The main aim of the cooperative banks was to eliminate the role of money lenders and give the needy access to credit. Unfortunately even after all these decades the goal remains unachieved. The interest rates charged by cooperatives on loans are unaffordable for many in the agricultural sector. One way to solve this problem is to offer differential interest rate in accordance with the asset value.
To implement this, what is required is a set of highly skilled staff. Though many states now ask for Higher Diploma in Cooperation (HDC), it is not sufficient to equip the employees to deal with practical challenges. Promotional institutions like National Federation of Urban Cooperative Banks and Credit Societies Limited (NAFUCB) do offer high level training modules to the officers on how to tackle the issues of cooperative banking. But since the nature of these programs is voluntary and not mandatory, the benefits of it do not percolate down to every level. So efforts should be taken to make these training programs all inclusive which would mean even the primary credit societies should come under its ambit. This will enable the employees to identity NPA’s and grant loans accordingly.
Another factor as has been discussed is the lack of technology. Here again, the promotional agencies have a greater role to play. In the current scenario, big cooperative banks outsource the banking software from elsewhere. This requires a lot of money, something which the smaller cooperatives can ill-afford. What can be done is to develop uniform software for all the cooperative banks and create a provision where cooperatives that do not have the financial means to buy it are given interest free loans. Only systematization will be able to plug the loopholes and stop the exploitation that has become rampant.
The cooperative banks in an area can also form a consortium where they pool in their resources to offer facilities like ATM and mobile banking to its members. Cooperative banks in Gujarat have implemented this model on an experimental basis. Otherwise, an apex bank can offer these facilities on behalf of the cooperative banks. Getting experienced personnel from the commercial banks would be a good step in working out the modalities of such a partnership.
There is an urgent need to stop the practice of letting cooperatives catering to the same objectives function in an area. Often this is done, by slight tweaking in the words. Such a practice defeats the very purpose of the movement. The aim of cooperative banks is to facilitate an environment where people with same interests can come together and find a solution to their problems. Yet another major concern is the restricted ways in which loans are given. For example an agricultural society should be able to cater to all needs of its members and not place conditions where money is released only for some stated purposes.

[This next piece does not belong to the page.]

Simulation summary

DFT-LDA run on Bi2Sb2S3Te3, neutral S vacancy (next to 1 Bi and 2 Sb) in a sheet, 20-atom cell finished: valence band maximum below the vacuum level = 5.04 eV
DD-RSH-CAM run on Cd3MgS3Se (space group Pm, monoclinic), neutral cadmium monovacancy (V_Cd) (site 1 of 3), supercell size: 32 atoms (remark: doubtful) finished: cell spin magnetic moment = 2 μB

In the end, no plan will work without accountability. Taking a cue from the New Companies Act, board of directors should be made accountable to the decisions taken by them. There should be timely dispersal of information to all the members. In addition to this, yearly auditing and inspection should be conducted by an external agency. Those in power should be made personally liable for any malpractice in the organization’s functioning in order to bring in the much needed efficiency.
These measures are but a start to clean up the mess in the sector. The importance of cooperative banks should be seen in the larger perspective of food security and employment generation. Both the rural and urban economies with highly unorganized portions are in need of reliable finances. Especially, for the agricultural sector, institutional credit can go a long way in addressing the problems of ever growing debts. A greater flow of finances will ensure prosperity of not just the farmers or entrepreneurs but the country as a whole.